Air Pressure Facts
Air Pressure can be defined as the continuous pounding of billions of air molecules as they zoom about. The earth is covered in a layer of air. This layer is not evenly distributed around the globe. Air is light but at ground level huge pressure can be exerted. It pushes in all the directions with a force of more than 1 kg per square cm. It can vary from place to place and time to time depending on the Sun’s heat. The unit of measuring air pressure is millibars and the device used for measurement is known as barometer. The normal air pressure at sea level ranges from 800 mb to 1050 mb.
Quick Facts: –
- The first ever barometer was invented by Evangelista Toricelli in 1644.
- On weather maps, air pressure is shown with line called isobars. These lines join places of equal pressure together.
- Zones with high pressure are called anticyclones and zones with low pressure are known as cyclones or depressions.
- Changes in air pressure help to predict the local weather.
- Steadily high air pressure indicates clear weather and a fall in air pressure shows stormy weather.
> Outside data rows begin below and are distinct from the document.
loss of one O atom from adsorbed CH3C(O)CC(CH3)O to the surface, forming CH3CCC(CH3)O* and O*, on Al-terminated RuAl(100); harmonic transition-state theory on RPBE//rev-vdW-DF2; log₁₀ of the forward rate constant kf (s⁻¹) at 200 °C: -2.0; log₁₀ of the forward rate constant kf (s⁻¹) at 300 °C: 0.5; log₁₀ of the forward rate constant kf (s⁻¹) at 400 °C: 2.3; log10 of the site-normalized backward rate constant in s⁻¹ at unit coverages, 300 °C: 3.5
MoF6 on the bare TiN(100) surface, coverage 0.86 per nm², intact; vdW-DF2 (remark: the same calculation in r2SCAN+rVV10 missed its lab check); binding energy to the surface (negative if bound): -4.23 eV
gaseous C2F3, name: trifluorovinyl radical; B2GP-PLYP-D3(BJ)//ωB97X-D3(BJ) (remark: not checked against measurements); vertical ionization energy: 10.49 eV; vertical electron affinity (VEA): 1.55 eV; VDE (anion): 3.05 eV
2H-WS2 (P63/mmc) substitutionally doped with arsenic to 5.7×10²⁰ cm⁻³ (1.56% of the sulfur sites), bulk layered crystal, periodic array of neutral dopants, at the undoped r2SCAN+rVV10 lattice, no spin-orbit coupling; r²SCAN on r²SCAN+rVV10 geometries (remark: the same calculation in HSE06 missed its lab check); calculated change in Eg with doping (host-like valence edge to host-like conduction edge): -0.042 eV
isolated system of one neutral hydrogen atom and one neutral silver atom, lowest electronic state found, classical scattering by the repulsive part of the potential, by centre-of-mass energy; scalar-relativistic ωB97M-V (remark: not checked against measurements); MTCS at 100 eV: 1.02 Å²; MTCS at 300 eV: 0.512 Å²; MTCS at 1000 eV: 0.188 Å²; MTCS at 3000 eV: 0.0600 Å²
amorphous InGaZnO4 with a low mass density of 5.24 g cm⁻³, In atom (neighbours O at 2.14, 2.15, 2.18, 2.33 and 2.54 Å; nearest metal Zn at 2.99 Å; 2.01 Å from the defect) with the most spin in its sphere at an O vacancy (charge +1; the missing O was bonded to 2 In and 1 Zn; nearest metals In at 2.0 Å, In at 2.0 Å, Zn at 2.2 Å, Zn at 3.1 Å and Ga at 3.1 Å); r²SCAN (remark: a learned potential made the glass; this form is never the stable one in HSE06); s-projected atomic spin population (PAW sphere): 0.103 electrons; p-electron spin moment of the atom within its PAW sphere: 0.057 electrons; d-orbital spin population in the atom's PAW sphere: 0.007 electrons
cubic aluminum arsenide, As-site O (O_As), in its lowest form at each charge; HSE (remark: not checked against measurements); ΔV_rel (q = -1, EF = EV): -25.5 Å3; V_rel (q = -1, EF = CBM): -22.2 Å3; lower bound over defect orientations of the formation energy change per unit tensile biaxial strain in the (001) plane, charge -1, Fermi level at VBM: 71 meV/%; max. slope of formation energy vs. (001) biaxial tensile strain across orientational variants of the defect, q = -1, EF = VBM: 237 meV/%; dE_f/dε for uniaxial stress ∥ [110] (ε > 0 in tension, q = -1, EF = E_VBM, min. over orientations): -15 meV/%; strain coefficient of the formation energy (tension positive) for uniaxial loading along [110] with free lateral relaxation, most positive over orientations, charge -1, Fermi level at EV: 121 meV/%
gas-phase dissociation WCp(CO)2⁺ → W(CO)2 + Cp⁺; ωB97M-V//ωB97X-D3(BJ) (remark: not checked against measurements; a ground state's spin is unsure); ΔE_diss(0 K): 6.56 eV
Ba-doped polar orthorhombic HfO2 (Pca2₁) with Ba on 3.12% of cation sites and charge-compensating vacancies on 1.56% of O sites, clamped to the polar phase's (111) plane at 0% biaxial strain, in its own lowest orientation, one quasi-random Hf31BaO63 cell; GGA-PBEsol (remark: not checked against measurements); relative energy with respect to the ferroelectric Pca2_1 film: 0.0 meV per formula unit
aqueous [Ga(OH)(H2O)5]²⁺, octahedral, singlet; ωB97M-V/SMD//B3LYP-D4 with 12 explicit outer waters (remark: a structure keeps a stray imaginary mode); average combined charge of the outer solvating waters in the intrinsic atomic orbital scheme: 0.63 e
diamond cubic Si (Fd-3m), Fe on Si's site, charge +1, spin 3/2, about Cs symmetry, nucleus: Si with 4 Si at 2.35 to 2.38 Å, 3.92 Å from the atom with the most spin; PBEsol on HSE06 geometries (remark: not fully relaxed; another electronic state than HSE06's; may be spin-contaminated; not a gapped ground state in this method; sensitive to the k-mesh; the isotropic part lacks core polarization); isotropic hyperfine constant a(²⁹Si): -5.24 MHz; anisotropic part b of the silicon-29 hyperfine interaction (where A∥ = a + 2b): -1.22 MHz
Os_Mo in free-standing monolayer 2H-MoS2; HSE (remark: such values missed their lab check); ε(-/0) − Ev: 2.27 eV; Ec − ε(-/0): -0.05 eV; vacuum-aligned ε(0/-1): -4.11 eV
HNEt2 adsorbed on amorphous SiO2 with 4.1 OH per nm², coverage 0.69 per nm², intact; ωB97M-V//r²SCAN+rVV10 (remark: the same calculation in r2SCAN+rVV10 missed its lab check; one small patch, and a learned potential made the glass; the surface is metastable, as it has a lower form; at best metastable, as a reacted form is lower in r2SCAN+rVV10); binding energy to the surface (negative if bound): -1.03 eV
indium gallium oxide (amorphous, 1 In per 5 Ga), In atom (neighbours O at 2.00, 2.02, 2.13, 2.22, 2.55 and 2.57 Å; nearest metal Ga at 3.17 Å), defect-free, quenched sample 2; HSE06 ΔSCF on r²SCAN geometries (remark: not checked against measurements; a learned potential made the glass); In 3d binding energy relative to the average for indium in the defect-free film: 0.07 eV
w-AlN:Sc with Sc at 41.7% of cation sites, located in every other (0001) cation plane, stress-free, Al28Sc20N48 cell; r²SCAN+rVV10; effective coordination number (ECN) of Sc: 3.9; average bond length of Sc: 2.045 Å; effective coordination number (ECN) of Al: 3.9; average bond length of Al: 1.930 Å; effective coordination number (ECN) of N: 3.8; average bond length of N: 1.968 Å
zincblende gallium arsenide (No. 216), C in an interstitial position (C_i), charge 0, spin 1, about Cs symmetry, nucleus: C with 1 As at 1.84 Å and 2 Ga at 1.97 Å, part of the defect and with the most spin; DD-PBE0 on HSE06 geometries; ¹³C isotropic hyperfine parameter a_iso: 34.4 MHz; axial component b of the carbon-13 hyperfine tensor (A∥ = a + 2b): 27.3 MHz; N↑ − N↓ in the atom's Voronoi cell: 0.743 electrons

- Air Pressure is low at higher altitudes because there layer of air is thinner as compared to lower places.
- Breathing is difficult on high peaks because the air pressure is low and oxygen present in the air is more difficult to be absorbed in the blood.
- On a weather map ‘H’ shows relatively high air pressure and ‘L’ shows low air pressure.
- Generally, high pressure is associated with fair weather and low pressure is associated with unsettled and stormy weather.